[[ STUDY TEXT, beginning ]]

The Petition alleges multiple claims against the District with respect to its processing of these requests. You first argue that the District's response to your March request was improper, as your request sought existing public records. You believe that the reference to Attorney General Opinion No. 19-IB05 was misplaced, because that opinion only applies to explanations or new records; it does not apply to a request for existing public records. You further allege this response failed to cite a specific exemption for withholding records and did not notify you of your appeal rights under the FOIA statute. In addition, you contend that the District's June 3, 2025 response to your renewed request from the District did not reasonably interpret your request, as the District did not search the personnel records, and the District's response does not substantiate that a reasonable search for personnel records occurred in response to your second request. You argue that you have a legitimate "parental interest" in receiving these records. You request that this Office provide oversight of the processing of your new request filed on June 4, 2025, because you believe that the District denied your previous requests improperly and likely will deny your request again.

[[ STUDY TEXT, end ]]

EXERCISE OBJECTIVE: List every calendar date given in the text about the Petition against the District, including any month that appears without a day, in order of appearance.

[[ GIVEN DATA, beginning ]]

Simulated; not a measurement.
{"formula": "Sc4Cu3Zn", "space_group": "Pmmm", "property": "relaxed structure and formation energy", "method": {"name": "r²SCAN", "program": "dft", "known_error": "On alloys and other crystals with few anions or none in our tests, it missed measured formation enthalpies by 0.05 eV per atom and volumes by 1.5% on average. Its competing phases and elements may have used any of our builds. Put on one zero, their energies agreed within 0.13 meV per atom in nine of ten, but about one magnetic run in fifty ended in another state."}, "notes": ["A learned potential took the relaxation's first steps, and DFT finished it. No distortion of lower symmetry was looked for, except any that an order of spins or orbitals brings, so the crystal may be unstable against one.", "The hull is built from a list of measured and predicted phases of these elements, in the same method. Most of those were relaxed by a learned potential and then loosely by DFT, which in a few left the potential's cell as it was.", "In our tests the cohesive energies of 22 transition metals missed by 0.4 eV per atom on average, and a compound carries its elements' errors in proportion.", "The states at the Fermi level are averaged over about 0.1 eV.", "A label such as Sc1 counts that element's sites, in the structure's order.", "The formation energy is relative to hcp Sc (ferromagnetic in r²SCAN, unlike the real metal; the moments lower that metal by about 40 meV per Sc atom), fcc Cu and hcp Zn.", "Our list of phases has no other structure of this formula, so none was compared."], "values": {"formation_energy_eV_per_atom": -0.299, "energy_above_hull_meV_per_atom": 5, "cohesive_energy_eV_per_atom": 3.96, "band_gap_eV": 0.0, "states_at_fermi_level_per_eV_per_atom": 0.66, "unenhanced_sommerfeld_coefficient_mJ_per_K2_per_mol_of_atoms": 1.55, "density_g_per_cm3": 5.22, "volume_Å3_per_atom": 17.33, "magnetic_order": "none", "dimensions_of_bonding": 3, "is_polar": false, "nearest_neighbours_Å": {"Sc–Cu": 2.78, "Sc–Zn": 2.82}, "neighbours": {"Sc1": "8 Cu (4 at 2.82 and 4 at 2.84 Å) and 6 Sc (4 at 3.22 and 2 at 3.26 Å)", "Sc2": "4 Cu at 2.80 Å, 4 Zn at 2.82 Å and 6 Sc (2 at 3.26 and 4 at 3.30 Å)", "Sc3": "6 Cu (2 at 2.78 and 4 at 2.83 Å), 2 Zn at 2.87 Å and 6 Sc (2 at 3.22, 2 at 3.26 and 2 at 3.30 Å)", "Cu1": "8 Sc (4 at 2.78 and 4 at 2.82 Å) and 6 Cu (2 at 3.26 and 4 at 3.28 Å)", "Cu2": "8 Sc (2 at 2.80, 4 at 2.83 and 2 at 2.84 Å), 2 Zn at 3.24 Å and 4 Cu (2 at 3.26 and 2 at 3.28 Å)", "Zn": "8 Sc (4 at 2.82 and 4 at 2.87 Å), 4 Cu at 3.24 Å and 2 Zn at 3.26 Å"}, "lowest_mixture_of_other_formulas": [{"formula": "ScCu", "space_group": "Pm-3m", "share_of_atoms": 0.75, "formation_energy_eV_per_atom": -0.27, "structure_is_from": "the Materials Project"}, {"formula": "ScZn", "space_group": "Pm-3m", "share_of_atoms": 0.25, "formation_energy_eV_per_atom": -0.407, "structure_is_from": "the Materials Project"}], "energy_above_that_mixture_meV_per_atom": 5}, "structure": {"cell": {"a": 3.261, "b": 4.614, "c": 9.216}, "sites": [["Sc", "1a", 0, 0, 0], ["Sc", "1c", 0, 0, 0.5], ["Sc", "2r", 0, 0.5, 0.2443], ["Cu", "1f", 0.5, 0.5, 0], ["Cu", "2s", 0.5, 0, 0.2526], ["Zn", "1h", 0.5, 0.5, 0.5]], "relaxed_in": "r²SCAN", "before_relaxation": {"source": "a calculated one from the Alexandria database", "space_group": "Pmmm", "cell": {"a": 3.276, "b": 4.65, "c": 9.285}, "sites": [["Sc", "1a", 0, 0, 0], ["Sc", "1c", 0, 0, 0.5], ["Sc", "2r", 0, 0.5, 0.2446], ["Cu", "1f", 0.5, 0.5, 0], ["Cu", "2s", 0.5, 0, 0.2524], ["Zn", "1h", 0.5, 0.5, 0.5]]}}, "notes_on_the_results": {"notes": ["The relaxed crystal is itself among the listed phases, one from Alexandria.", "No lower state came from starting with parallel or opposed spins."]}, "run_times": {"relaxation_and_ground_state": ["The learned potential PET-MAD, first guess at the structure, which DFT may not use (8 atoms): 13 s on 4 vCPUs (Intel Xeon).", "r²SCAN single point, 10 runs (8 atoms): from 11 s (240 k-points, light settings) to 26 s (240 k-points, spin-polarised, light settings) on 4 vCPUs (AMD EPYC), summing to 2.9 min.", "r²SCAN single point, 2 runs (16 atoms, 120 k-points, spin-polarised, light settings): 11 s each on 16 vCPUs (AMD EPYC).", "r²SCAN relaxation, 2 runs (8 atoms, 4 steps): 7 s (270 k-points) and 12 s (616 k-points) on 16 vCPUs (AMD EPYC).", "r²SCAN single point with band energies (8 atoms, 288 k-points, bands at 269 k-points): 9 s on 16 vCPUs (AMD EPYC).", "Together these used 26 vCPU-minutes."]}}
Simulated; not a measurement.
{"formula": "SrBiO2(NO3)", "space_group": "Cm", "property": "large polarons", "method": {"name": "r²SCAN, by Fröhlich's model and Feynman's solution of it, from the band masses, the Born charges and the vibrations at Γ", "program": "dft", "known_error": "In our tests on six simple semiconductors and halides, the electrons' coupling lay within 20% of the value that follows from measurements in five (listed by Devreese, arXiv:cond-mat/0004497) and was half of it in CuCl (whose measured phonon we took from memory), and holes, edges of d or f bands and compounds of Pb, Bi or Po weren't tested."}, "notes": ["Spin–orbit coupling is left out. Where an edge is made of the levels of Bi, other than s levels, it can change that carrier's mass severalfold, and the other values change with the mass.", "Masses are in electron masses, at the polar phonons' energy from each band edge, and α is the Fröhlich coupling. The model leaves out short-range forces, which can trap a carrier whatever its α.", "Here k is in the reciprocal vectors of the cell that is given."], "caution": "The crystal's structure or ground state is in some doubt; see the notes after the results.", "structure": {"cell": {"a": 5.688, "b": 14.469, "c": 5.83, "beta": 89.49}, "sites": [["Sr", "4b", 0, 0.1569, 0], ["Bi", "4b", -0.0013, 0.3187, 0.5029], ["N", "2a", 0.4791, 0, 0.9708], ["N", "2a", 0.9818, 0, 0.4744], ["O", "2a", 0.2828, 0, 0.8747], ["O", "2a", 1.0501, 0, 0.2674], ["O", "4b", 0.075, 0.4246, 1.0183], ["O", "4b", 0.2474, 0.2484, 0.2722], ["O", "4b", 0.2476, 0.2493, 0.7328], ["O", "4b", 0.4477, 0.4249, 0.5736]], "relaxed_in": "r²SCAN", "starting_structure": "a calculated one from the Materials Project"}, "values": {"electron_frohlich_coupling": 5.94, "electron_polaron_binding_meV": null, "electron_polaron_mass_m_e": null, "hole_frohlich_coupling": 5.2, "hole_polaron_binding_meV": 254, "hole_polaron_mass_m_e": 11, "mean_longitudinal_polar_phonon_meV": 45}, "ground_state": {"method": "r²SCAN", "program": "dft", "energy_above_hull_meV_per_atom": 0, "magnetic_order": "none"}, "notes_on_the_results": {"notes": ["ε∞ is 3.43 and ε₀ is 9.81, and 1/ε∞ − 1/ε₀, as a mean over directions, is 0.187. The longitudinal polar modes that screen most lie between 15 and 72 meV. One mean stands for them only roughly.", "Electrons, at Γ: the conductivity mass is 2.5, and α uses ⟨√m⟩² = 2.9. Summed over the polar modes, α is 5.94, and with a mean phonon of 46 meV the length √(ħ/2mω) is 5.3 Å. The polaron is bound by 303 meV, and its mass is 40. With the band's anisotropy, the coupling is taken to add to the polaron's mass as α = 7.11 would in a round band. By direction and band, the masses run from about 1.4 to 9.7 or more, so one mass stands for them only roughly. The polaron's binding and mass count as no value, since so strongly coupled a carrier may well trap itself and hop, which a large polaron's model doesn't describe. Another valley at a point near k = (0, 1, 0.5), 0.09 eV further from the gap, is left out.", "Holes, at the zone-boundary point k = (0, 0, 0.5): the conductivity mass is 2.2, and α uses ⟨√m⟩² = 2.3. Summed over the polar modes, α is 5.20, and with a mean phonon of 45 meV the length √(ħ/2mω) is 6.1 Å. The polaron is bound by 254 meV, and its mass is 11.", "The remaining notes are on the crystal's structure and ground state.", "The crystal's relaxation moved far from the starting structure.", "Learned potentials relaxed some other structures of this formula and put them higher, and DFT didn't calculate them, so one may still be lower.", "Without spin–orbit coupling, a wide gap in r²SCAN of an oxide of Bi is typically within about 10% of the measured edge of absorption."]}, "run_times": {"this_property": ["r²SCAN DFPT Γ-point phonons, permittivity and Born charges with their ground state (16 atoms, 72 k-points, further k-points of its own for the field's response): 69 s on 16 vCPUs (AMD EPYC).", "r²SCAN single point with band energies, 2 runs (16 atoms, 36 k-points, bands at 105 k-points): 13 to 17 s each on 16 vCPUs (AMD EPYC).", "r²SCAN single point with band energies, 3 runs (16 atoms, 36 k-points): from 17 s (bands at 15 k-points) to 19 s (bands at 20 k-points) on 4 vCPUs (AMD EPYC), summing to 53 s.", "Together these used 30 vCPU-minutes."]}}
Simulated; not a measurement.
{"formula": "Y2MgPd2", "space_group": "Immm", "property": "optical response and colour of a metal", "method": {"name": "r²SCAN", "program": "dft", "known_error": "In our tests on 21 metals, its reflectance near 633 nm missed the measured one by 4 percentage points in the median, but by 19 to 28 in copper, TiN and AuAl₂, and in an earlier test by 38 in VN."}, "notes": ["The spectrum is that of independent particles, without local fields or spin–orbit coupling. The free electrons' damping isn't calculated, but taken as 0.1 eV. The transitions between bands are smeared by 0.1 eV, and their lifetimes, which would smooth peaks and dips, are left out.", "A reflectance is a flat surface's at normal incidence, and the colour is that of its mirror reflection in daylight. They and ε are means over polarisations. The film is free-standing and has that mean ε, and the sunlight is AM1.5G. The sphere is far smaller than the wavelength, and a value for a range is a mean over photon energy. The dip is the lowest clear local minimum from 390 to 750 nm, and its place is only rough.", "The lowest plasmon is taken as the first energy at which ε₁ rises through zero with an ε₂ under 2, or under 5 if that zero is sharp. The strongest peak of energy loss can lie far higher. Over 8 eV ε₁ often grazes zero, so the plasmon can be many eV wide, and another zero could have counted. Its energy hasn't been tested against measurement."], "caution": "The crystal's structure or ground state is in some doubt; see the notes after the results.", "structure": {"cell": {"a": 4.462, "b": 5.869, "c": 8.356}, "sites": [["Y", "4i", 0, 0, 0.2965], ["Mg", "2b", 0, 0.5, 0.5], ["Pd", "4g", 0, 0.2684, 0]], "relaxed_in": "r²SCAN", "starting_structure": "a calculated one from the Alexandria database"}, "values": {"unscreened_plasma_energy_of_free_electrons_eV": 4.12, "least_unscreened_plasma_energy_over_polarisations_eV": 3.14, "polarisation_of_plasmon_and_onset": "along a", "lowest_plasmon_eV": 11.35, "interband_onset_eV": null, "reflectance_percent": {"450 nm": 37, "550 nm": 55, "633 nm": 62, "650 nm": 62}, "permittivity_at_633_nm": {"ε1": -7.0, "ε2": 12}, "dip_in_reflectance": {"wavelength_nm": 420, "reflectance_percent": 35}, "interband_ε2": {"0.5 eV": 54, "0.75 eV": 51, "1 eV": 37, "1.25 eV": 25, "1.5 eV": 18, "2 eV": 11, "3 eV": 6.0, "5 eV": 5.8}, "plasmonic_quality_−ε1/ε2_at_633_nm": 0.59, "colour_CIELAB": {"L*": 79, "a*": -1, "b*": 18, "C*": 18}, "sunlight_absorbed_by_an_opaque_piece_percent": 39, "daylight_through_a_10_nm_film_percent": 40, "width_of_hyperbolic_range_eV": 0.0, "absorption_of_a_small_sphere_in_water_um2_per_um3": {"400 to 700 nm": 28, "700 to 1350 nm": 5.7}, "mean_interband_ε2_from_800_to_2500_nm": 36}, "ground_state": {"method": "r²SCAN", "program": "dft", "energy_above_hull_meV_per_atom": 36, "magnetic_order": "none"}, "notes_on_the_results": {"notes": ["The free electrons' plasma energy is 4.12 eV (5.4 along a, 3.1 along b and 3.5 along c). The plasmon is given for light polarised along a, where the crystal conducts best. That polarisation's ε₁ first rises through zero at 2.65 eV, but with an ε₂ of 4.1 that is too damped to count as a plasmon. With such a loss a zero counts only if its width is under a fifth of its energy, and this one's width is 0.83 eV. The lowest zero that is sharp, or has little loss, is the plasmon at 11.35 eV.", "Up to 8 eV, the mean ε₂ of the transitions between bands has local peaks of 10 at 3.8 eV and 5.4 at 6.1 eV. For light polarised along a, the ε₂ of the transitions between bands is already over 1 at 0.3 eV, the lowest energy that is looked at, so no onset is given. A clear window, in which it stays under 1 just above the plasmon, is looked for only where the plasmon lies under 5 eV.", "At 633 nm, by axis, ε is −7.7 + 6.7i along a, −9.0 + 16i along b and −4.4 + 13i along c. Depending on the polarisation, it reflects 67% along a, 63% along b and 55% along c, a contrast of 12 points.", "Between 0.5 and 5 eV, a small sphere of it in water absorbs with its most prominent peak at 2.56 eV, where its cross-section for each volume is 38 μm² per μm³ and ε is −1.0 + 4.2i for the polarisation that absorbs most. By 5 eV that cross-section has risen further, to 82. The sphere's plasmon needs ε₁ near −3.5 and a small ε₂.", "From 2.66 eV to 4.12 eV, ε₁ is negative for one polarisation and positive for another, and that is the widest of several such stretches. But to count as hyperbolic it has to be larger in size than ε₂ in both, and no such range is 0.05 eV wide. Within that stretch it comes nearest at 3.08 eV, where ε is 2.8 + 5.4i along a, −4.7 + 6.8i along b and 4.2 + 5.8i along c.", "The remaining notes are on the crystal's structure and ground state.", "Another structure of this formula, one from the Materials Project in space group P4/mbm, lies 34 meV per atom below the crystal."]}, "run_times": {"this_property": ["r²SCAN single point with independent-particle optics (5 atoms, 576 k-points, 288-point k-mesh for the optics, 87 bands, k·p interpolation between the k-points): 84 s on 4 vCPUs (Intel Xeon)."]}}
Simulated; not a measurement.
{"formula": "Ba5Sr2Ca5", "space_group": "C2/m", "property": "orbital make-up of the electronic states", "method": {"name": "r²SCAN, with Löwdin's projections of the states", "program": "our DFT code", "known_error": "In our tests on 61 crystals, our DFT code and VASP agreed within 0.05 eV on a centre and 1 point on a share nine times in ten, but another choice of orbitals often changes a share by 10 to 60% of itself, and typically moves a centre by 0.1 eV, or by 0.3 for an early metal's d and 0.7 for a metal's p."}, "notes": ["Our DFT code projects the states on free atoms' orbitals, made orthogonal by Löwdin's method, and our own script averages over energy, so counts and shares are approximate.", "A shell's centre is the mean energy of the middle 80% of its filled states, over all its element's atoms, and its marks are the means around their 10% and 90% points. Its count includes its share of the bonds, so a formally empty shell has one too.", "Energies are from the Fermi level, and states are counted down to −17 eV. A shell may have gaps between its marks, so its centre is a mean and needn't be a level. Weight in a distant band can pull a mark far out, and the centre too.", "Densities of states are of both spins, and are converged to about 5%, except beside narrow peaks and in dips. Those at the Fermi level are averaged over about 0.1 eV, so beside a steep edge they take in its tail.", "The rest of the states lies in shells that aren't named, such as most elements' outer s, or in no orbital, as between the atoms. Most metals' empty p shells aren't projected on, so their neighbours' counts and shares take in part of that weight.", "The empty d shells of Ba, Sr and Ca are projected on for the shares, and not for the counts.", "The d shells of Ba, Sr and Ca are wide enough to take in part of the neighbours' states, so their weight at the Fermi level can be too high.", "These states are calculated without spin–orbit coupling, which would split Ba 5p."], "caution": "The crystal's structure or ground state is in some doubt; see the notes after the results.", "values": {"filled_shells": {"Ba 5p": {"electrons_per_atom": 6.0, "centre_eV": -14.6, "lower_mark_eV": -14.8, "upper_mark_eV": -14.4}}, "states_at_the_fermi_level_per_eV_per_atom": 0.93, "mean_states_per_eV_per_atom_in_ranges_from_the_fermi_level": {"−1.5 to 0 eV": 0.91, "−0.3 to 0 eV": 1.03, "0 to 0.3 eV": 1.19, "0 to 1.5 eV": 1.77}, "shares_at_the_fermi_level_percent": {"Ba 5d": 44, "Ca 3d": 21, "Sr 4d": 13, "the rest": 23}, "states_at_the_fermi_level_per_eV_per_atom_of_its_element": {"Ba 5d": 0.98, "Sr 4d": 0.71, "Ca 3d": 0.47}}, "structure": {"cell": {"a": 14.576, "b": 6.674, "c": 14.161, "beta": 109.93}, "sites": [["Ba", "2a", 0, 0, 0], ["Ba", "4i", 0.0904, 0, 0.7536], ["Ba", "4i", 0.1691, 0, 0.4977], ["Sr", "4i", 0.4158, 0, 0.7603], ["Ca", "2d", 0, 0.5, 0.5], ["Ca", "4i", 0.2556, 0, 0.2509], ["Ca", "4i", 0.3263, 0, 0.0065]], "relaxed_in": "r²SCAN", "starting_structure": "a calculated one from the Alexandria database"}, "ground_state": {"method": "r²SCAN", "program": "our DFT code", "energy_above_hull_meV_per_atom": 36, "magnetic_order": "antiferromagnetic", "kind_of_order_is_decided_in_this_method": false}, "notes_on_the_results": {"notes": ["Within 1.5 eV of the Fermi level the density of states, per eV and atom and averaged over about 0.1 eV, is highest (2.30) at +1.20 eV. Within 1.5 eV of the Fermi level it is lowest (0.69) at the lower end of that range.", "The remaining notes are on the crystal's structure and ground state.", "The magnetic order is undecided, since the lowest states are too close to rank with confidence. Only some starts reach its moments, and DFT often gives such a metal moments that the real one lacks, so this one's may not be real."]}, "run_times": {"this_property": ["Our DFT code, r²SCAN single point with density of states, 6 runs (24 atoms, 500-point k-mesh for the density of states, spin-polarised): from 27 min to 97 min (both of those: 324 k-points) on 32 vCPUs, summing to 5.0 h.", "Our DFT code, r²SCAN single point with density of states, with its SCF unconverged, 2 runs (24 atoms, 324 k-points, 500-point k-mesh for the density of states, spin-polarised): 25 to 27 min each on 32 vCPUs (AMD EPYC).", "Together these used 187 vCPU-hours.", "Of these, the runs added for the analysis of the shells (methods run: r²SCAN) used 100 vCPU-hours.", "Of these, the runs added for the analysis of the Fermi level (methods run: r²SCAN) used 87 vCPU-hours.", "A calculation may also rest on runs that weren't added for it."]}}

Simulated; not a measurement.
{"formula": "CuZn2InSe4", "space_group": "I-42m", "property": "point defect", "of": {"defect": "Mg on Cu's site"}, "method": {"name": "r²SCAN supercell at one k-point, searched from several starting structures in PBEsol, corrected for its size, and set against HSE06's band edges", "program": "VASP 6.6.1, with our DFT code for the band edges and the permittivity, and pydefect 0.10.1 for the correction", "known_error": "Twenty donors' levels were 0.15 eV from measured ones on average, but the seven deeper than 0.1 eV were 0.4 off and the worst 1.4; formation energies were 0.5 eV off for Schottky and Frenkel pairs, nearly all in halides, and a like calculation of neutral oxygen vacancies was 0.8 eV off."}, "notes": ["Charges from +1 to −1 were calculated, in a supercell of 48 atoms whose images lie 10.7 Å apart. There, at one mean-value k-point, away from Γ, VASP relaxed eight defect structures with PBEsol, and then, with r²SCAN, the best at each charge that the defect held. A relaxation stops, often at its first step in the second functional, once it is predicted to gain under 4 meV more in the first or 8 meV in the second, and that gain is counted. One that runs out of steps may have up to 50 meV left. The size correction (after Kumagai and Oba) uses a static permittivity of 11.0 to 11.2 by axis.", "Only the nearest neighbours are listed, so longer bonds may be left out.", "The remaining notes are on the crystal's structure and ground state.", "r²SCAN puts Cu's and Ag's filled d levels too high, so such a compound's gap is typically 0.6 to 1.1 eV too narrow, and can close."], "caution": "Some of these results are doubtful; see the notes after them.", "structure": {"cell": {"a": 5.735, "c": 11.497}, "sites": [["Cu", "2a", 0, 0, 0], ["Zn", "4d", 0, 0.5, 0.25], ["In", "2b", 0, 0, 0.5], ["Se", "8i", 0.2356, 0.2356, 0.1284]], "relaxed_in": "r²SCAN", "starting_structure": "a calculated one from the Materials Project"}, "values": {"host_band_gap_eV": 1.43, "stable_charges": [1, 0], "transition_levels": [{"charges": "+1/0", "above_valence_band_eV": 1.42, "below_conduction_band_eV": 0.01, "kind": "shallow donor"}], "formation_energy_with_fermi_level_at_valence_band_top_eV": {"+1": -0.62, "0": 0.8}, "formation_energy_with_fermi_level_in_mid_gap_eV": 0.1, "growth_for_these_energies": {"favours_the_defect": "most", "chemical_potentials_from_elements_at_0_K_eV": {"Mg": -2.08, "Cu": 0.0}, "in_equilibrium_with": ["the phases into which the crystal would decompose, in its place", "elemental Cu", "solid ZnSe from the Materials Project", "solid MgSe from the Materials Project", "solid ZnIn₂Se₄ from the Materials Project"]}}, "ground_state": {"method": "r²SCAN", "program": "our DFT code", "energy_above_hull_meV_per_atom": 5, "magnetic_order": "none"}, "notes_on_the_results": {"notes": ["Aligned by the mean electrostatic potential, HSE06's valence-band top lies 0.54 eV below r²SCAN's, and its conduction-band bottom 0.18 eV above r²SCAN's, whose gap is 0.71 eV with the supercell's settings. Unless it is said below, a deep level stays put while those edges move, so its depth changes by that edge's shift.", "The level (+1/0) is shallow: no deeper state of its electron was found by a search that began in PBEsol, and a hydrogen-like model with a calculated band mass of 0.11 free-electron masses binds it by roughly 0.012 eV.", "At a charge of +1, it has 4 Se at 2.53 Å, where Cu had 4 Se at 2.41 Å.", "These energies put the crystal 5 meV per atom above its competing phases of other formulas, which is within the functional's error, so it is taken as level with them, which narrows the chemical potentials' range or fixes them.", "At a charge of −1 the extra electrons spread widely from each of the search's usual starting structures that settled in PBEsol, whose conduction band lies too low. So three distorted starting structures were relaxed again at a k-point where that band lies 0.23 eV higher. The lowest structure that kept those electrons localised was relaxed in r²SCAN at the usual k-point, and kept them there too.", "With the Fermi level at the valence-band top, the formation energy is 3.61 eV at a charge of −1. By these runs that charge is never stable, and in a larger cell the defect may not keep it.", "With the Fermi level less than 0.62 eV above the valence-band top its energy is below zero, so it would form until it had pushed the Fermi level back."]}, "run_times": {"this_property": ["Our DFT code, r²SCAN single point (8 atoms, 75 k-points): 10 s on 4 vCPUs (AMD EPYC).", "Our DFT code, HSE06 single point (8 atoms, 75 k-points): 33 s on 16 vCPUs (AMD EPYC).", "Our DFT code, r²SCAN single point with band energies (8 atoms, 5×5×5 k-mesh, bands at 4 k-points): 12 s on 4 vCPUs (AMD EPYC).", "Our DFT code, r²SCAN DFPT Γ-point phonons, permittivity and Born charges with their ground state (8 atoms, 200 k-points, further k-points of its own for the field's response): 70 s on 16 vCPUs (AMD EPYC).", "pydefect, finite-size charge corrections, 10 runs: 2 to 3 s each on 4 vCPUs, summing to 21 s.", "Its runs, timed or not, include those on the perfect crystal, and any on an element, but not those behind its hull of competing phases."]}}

[[ GIVEN DATA, end ]]

RESPONSE TO THIS TASK: March; June 3, 2025; June 4, 2025.